Handling the Everyday Tasks of Driving
The Core Competencies of Driving
A fully autonomous vehicle must be able to handle all the everyday driving tasks expected of human drivers.
The U.S. Department of Transportation has recommended that Level 3, Level 4, and Level 5 autonomous vehicles should be able to demonstrate at least 28 core competencies. Waymo’s safety program has expanded the 28 core competencies in both breadth and depth, for which it tests thousands of scenario variations—ranging in complexity—ensuring that its system can safely handle the challenges of real-world environments.
Waymo Is A Skilled Real-World Driver
For each competency, Waymo’s team creates a wide variety of individual tests to run on our closed-course facility and in simulation.
For example, to test Waymo’s ability to make unprotected left turns, engineers stage dozens of real-life situations and test to see if Waymo responds appropriately. Engineers include challenging variations of this road maneuver, including using multiple lanes of oncoming traffic, obstructing the vehicle’s view with a large truck, or providing a short green traffic light to make the turn.
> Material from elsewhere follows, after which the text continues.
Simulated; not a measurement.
{"what": "The passage of one Au atom through hexagonal bilayer SiO₂ with no defect.", "series": ["Metals through hexagonal bilayer SiO₂ with no defect (the metal changes)", "Au through openings in hexagonal bilayer SiO₂ (the opening changes)", "Au through sheets with no defect (the sheet changes)"], "method": "Plane-wave PAW DFT in our DFT code, with a smooth cutoff about 540 eV, Gaussian smearing of 0.01 eV, a dipole correction and a search for lower electronic states at each minimum and top. Structures, and every value that names no other method, are from r²SCAN+rVV10 on Γ alone, at its own lattice constant. The values of HSE06+rVV10, rev-vdW-DF2, RPBE are single points at those structures, and not their own minima or saddles. HSE06's rVV10 has our DFT code's own fitted damping. RPBE has no dispersion. The periodic cell is neutral, with one guest, and the sheet free-standing, with no substrate, metal film or field. Energies are static, with no zero-point or thermal terms, and with collinear spin and no spin–orbit coupling.", "search": "The learned potential PET-MAD-S 1.6 proposed the structures: it dropped the atom on up to ten spots of each face (or of one, where they're alike) and put it at 16 random places in the sheet, all within 3.2 Å of the cell's middle, and relaxed 2 ways through, of which 1 had its minima relaxed in DFT. The minima and tops given here were then relaxed in r²SCAN+rVV10, with every atom free and the cell fixed, the tops by a climbing elastic band. The atom was also dropped on any of the usual sites that those lacked in r²SCAN+rVV10 itself. The path is the lowest over all those hops, which may be joined through copies by symmetry. Hops that looked far lower than the highest weren't climbed. No path was tried on which the atom stays behind in place of one of the sheet's, so a lower route may exist.", "lab_check": "The barriers are unchecked, as we found no measured one for a metal's passage through a known opening. Against related measurements, mostly on supported sheets or bulk crystals, r²SCAN+rVV10 missed two of our marks. Taking a top under the free atom's energy plus 0.3 eV as passable, it gave 4 of 5 reported outcomes (3 of them inferred with DFT's help), but not the only one that was blocked, Au at bilayer silica. For K on graphene it gave a binding 46% (0.46 eV) stronger, and a height just over 7% lower, than those on graphite, against marks of 25% and 7%. It met our marks on 6 bond lengths in graphene's holes (1.2% off on average; 4 are EXAFS fits of N-doped carbon powders) and on adatoms' sites and magnetism (5 of 6 right, but not Co's site).", "known_errors": "The search can miss a lower path or minimum. A second one, with other random starts and twice the effort, moved 5 of 58 random cases' barriers by over 0.1 eV: one down by 0.4 eV (53%), and four up by 8 to 14%. Another learned potential led DFT to a barrier over 0.1 eV lower in 2 of 27 (by 4 to 5%), and to such a deeper minimum in 1 of 28 (by 7% of its binding). Cells about twice as large moved 10 barriers by 0.05 eV on average (1.5% of their mean, but 45% of the smallest), and their binding energies by up to 7%, though the cases that depend most on the k-mesh weren't among them. In 4 cases VASP, on the same structures, differed by up to 0.02 eV in the barrier (at most 8%) and up to 0.13 eV in the binding energy (29% of that one).", "definitions": "A minimum counts if the guest has pulled none of the sheet's atoms from its place, or else only where no other was found. A landing is the lowest such one that an atom dropped from that side relaxed into, which can lie within the sheet, or at which the proposed paths stopped at over 2.6 Å from the middle on that side, if the way from there has the same top. A barrier is the path's top over that landing, so it leaves out the energy to get away again afterwards. The binding energy is the free atom's and the empty sheet's, less that of the deepest minimum that counts, which needn't lie on the path. A height is over the sheet's middle plane, as that lies about the atom. The solid metal is fcc Au.", "empty_sheet": {"cell": "Si28O56", "unstrained_lattice_constant_A": 5.262, "faces_are_alike": true, "widest_straight_channel_radius_to_the_nuclei_A": 2.62, "cell_moment_muB": {"r²SCAN+rVV10": 0.0, "HSE06+rVV10": 0.0, "rev-vdW-DF2": 0.0, "RPBE": 0.0}, "highest_filled_and_lowest_empty_level_from_the_upper_vacuum_eV": {"r²SCAN+rVV10": [-8.43, -2.34], "HSE06+rVV10": [-9.31, -2.25]}}, "free_atom_moment_muB": {"r²SCAN+rVV10": 1.0, "HSE06+rVV10": 1.0, "rev-vdW-DF2": 1.0, "RPBE": 1.0}, "outcome": "A trap lies on the path, out of which the atom has to climb about 0.9 eV in r²SCAN+rVV10, more than the barrier from above.", "energies": {"barrier_from_above_eV": {"r²SCAN+rVV10": 0.48, "HSE06+rVV10": 0.64, "rev-vdW-DF2": 0.61, "RPBE": 1.11}, "binding_energy_eV": {"r²SCAN+rVV10": 0.75, "HSE06+rVV10": 0.37, "rev-vdW-DF2": 0.34, "RPBE": -0.81}, "top_over_the_free_atom_eV": {"r²SCAN+rVV10": 0.16, "HSE06+rVV10": 0.46, "rev-vdW-DF2": 0.47, "RPBE": 1.44}, "top_over_the_deepest_minimum_eV": {"r²SCAN+rVV10": 0.91, "HSE06+rVV10": 0.83, "rev-vdW-DF2": 0.8, "RPBE": 0.63}, "deepest_minimum_over_the_solid_metal_eV": {"r²SCAN+rVV10": 3.07}, "top_over_the_solid_metal_eV": {"r²SCAN+rVV10": 3.97}}, "agreement": {"barrier_from_above": "The 4 functionals span 0.63 eV (131% of r²SCAN+rVV10's value), and agree on the sign.", "binding_energy": "The 4 functionals span 1.56 eV (208% of r²SCAN+rVV10's value), and differ in sign.", "top_over_the_free_atom": "The 4 functionals span 1.28 eV (800% of r²SCAN+rVV10's value), and agree on the sign."}, "landing_from_above": {"height_A": 4.0, "nearest_neighbours_A": {"O": [3.21, 3.22, 3.22, 3.22, 3.22, 3.23], "Si": [3.86, 3.86, 3.86, 3.87, 3.87, 3.87]}, "guest_hirshfeld_moment_muB": 0.86, "guest_bader_charge_e": 0.01, "largest_move_of_a_sheet_atom_A": 0.01, "cell_moment_muB": {"r²SCAN+rVV10": 1.0, "HSE06+rVV10": 1.0, "rev-vdW-DF2": 1.0, "RPBE": 1.0}, "highest_filled_and_lowest_empty_level_from_the_upper_vacuum_eV": {"r²SCAN+rVV10": [-5.92, -4.7], "HSE06+rVV10": [-5.95, -4.18]}}, "deepest_minimum": {"height_A": 0.0, "nearest_neighbours_A": {"O": [3.08, 3.08, 3.08, 3.08, 3.08, 3.08], "Si": [3.44, 3.44, 3.44, 3.44, 3.44, 3.44]}, "guest_hirshfeld_moment_muB": 0.64, "guest_bader_charge_e": -0.02, "largest_move_of_a_sheet_atom_A": 0.04, "cell_moment_muB": {"r²SCAN+rVV10": 1.0, "HSE06+rVV10": 1.0, "rev-vdW-DF2": 1.0, "RPBE": 1.0}, "highest_filled_and_lowest_empty_level_from_the_upper_vacuum_eV": {"r²SCAN+rVV10": [-6.49, -5.56], "HSE06+rVV10": [-6.72, -5.09]}}, "top_of_the_path": {"height_A": 2.36, "nearest_neighbours_A": {"O": [2.74, 2.74, 2.74, 2.74, 2.74, 2.74], "Si": [3.15, 3.15, 3.15, 3.15, 3.15, 3.15]}, "guest_hirshfeld_moment_muB": 0.61, "guest_bader_charge_e": -0.02, "largest_move_of_a_sheet_atom_A": 0.11, "cell_moment_muB": {"r²SCAN+rVV10": 1.0, "HSE06+rVV10": 1.0, "rev-vdW-DF2": 1.0, "RPBE": 1.0}, "highest_filled_and_lowest_empty_level_from_the_upper_vacuum_eV": {"r²SCAN+rVV10": [-5.26, -4.4], "HSE06+rVV10": [-5.49, -3.96]}, "energy_of_bending_the_sheet_alone_eV": 0.2}, "path": {"about": "From above to below, in r²SCAN+rVV10. Energies count from the landing from above, and the images' include the smearing's entropy.", "steps": [{"minimum_eV": 0.0, "height_A": 4.0, "nearest_neighbours_A": {"O": [3.21, 3.22, 3.22, 3.22, 3.22, 3.23], "Si": [3.86, 3.86, 3.86, 3.87, 3.87, 3.87]}}, {"hop": "climbed", "top_eV": 0.48, "images_height_A": [4.0, 3.15, 2.36, 1.81, 1.15, 0.55, 0.0], "images_eV": [0.0, 0.21, 0.48, 0.32, -0.04, -0.33, -0.43], "images_cell_moment_muB": [1.0, 1.0, 1.0, 1.0, 1.0, 1.0, 1.0]}, {"minimum_eV": -0.43, "height_A": 0.0, "nearest_neighbours_A": {"O": [3.08, 3.08, 3.08, 3.08, 3.08, 3.08], "Si": [3.44, 3.44, 3.44, 3.44, 3.44, 3.44]}}, {"hop": "a copy of another by symmetry", "top_eV": 0.48, "images_height_A": [-0.0, -0.55, -1.15, -1.81, -2.36, -3.15, -4.0], "images_eV": [-0.43, -0.33, -0.04, 0.32, 0.48, 0.21, 0.0], "images_cell_moment_muB": [1.0, 1.0, 1.0, 1.0, 1.0, 1.0, 1.0]}, {"minimum_eV": 0.0, "height_A": -4.0, "nearest_neighbours_A": {"O": [3.21, 3.22, 3.22, 3.22, 3.22, 3.23], "Si": [3.86, 3.86, 3.86, 3.87, 3.87, 3.87]}}]}, "structures": {"about": "Cartesian positions in Å, from r²SCAN+rVV10, of the guest and of 24 of the sheet's atoms about its way.", "cell": [[13.155, 4.557, 0.0], [-10.524, 9.114, 0.0], [0.0, 0.0, 18.0]], "empty": ["Si 0.00 3.04 1.61", "O 0.00 3.04 0.00", "Si 0.00 3.04 -1.61", "Si 2.63 1.52 1.61", "O 2.63 1.52 0.00", "Si 2.63 1.52 -1.61", "O 1.32 2.29 2.15", "O 1.31 2.26 -2.15", "O 2.62 0.00 2.15", "O 2.65 0.00 -2.15", "O -1.31 2.27 2.15", "O -1.32 2.29 -2.15", "Si -2.63 -1.52 1.61", "Si -2.63 -1.52 -1.61", "Si 0.00 -3.04 1.61", "O 0.00 -3.04 0.00", "Si 0.00 -3.04 -1.61", "O -1.31 -2.27 2.15", "O -1.32 -2.29 -2.15", "Si -2.63 1.52 -1.61", "O -2.64 0.00 2.15", "O -2.62 0.00 -2.15", "O 1.32 -2.29 2.15", "O 1.31 -2.26 -2.15"], "landing_from_above": ["Au 0.01 0.00 4.00", "Si 0.00 3.04 1.61", "O 0.00 3.04 0.00", "Si 0.00 3.04 -1.61", "Si 2.63 1.52 1.61", "O 2.63 1.52 0.00", "Si 2.63 1.52 -1.61", "O 1.32 2.29 2.15", "O 1.30 2.26 -2.15", "O 2.64 0.00 2.15", "O 2.66 0.00 -2.15", "O -1.32 2.28 2.15", "O -1.33 2.30 -2.15", "Si -2.63 -1.52 1.61", "Si -2.63 -1.52 -1.61", "Si 0.00 -3.04 1.61", "O 0.00 -3.04 0.00", "Si 0.00 -3.04 -1.61", "O -1.32 -2.28 2.15", "O -1.33 -2.30 -2.15", "Si -2.63 1.52 -1.61", "O -2.64 0.00 2.15", "O -2.61 0.00 -2.15", "O 1.32 -2.28 2.15", "O 1.30 -2.26 -2.15"], "deepest_minimum": ["Au 0.00 0.00 0.00", "Si 0.00 3.04 1.61", "O 0.00 3.08 0.00", "Si 0.00 3.04 -1.61", "Si 2.64 1.52 1.61", "O 2.67 1.54 0.00", "Si 2.64 1.53 -1.61", "O 1.32 2.28 2.14", "O 1.31 2.28 -2.15", "O 2.65 0.00 2.15", "O 2.65 0.00 -2.14", "O -1.32 2.29 2.14", "O -1.33 2.29 -2.15", "Si -2.64 -1.52 1.61", "Si -2.63 -1.52 -1.62", "Si 0.00 -3.04 1.61", "O 0.00 -3.08 0.00", "Si 0.00 -3.04 -1.61", "O -1.32 -2.29 2.14", "O -1.32 -2.29 -2.15", "Si -2.64 1.52 -1.62", "O -2.64 0.00 2.14", "O -2.64 0.00 -2.15", "O 1.32 -2.28 2.15", "O 1.32 -2.27 -2.14"], "top_of_the_path": ["Au 0.00 0.00 2.37", "Si -0.01 3.06 1.61", "O -0.01 3.04 0.01", "Si 0.00 3.04 -1.61", "Si 2.64 1.54 1.61", "O 2.63 1.52 0.01", "Si 2.63 1.52 -1.61", "O 1.36 2.37 2.16", "O 1.31 2.28 -2.14", "O 2.73 0.01 2.16", "O 2.64 0.00 -2.14", "O -1.37 2.36 2.16", "O -1.32 2.28 -2.14", "Si -2.64 -1.54 1.61", "Si -2.63 -1.52 -1.61", "Si 0.01 -3.06 1.61", "O 0.01 -3.04 0.01", "Si 0.00 -3.04 -1.61", "O -1.36 -2.37 2.16", "O -1.32 -2.28 -2.14", "Si -2.63 1.52 -1.61", "O -2.73 -0.01 2.16", "O -2.63 0.00 -2.14", "O 1.37 -2.36 2.16", "O 1.32 -2.27 -2.14"]}, "run_times": ["relaxation with r²SCAN+rVV10 in our DFT code (12 atoms): 12 s on 8 vCPUs (AMD EPYC).", "starting structures, relaxed by the learned potential PET-MAD-S 1.6 (84 atoms): 62 s on 4 vCPUs (AMD EPYC).", "r²SCAN+rVV10 relaxations in our DFT code, with searches for lower electronic states, 7 runs (84 to 85 atoms): 29 to 93 s each on 16 vCPUs (AMD EPYC).", "a search for resting places and paths, by the learned potential PET-MAD-S 1.6 (85 atoms): 285 s on 8 vCPUs (AMD EPYC).", "r²SCAN+rVV10 climbing elastic band in our DFT code, with a search for lower electronic states at its top (85 atoms): 294 s on 16 vCPUs (AMD EPYC).", "single points in our DFT code, with searches for lower electronic states, by r²SCAN+rVV10, rev-vdW-DF2, RPBE, 5 runs (1 to 85 atoms): 37 to 104 s each on 16 vCPUs (AMD EPYC).", "HSE06+rVV10 single point in our DFT code, started from r²SCAN+rVV10's, with searches for lower electronic states, 5 runs (1 to 85 atoms): 15 to 38 s each on one H200.", "single points in our DFT code, with searches for lower electronic states, by r²SCAN+rVV10 (84 atoms): 23 s on 16 vCPUs (AMD EPYC).", "r²SCAN+rVV10 relaxation of the solid metal in our DFT code (1 atoms): 9 s on 8 vCPUs (AMD EPYC)."]}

For each of these scenarios it then uses its simulator to create hundreds of different variations of the same encounter. With its virtual world testing, Waymo can also create entirely new scenarios of unprotected left-hand turns so it can test this skill further.
While this type of scenario testing can demonstrate Waymo’s core driving skills, these competencies need to translate into the real world. That’s why this acts merely as a starting point: Waymo is then tested as an integrated, fully autonomous vehicle on public roads.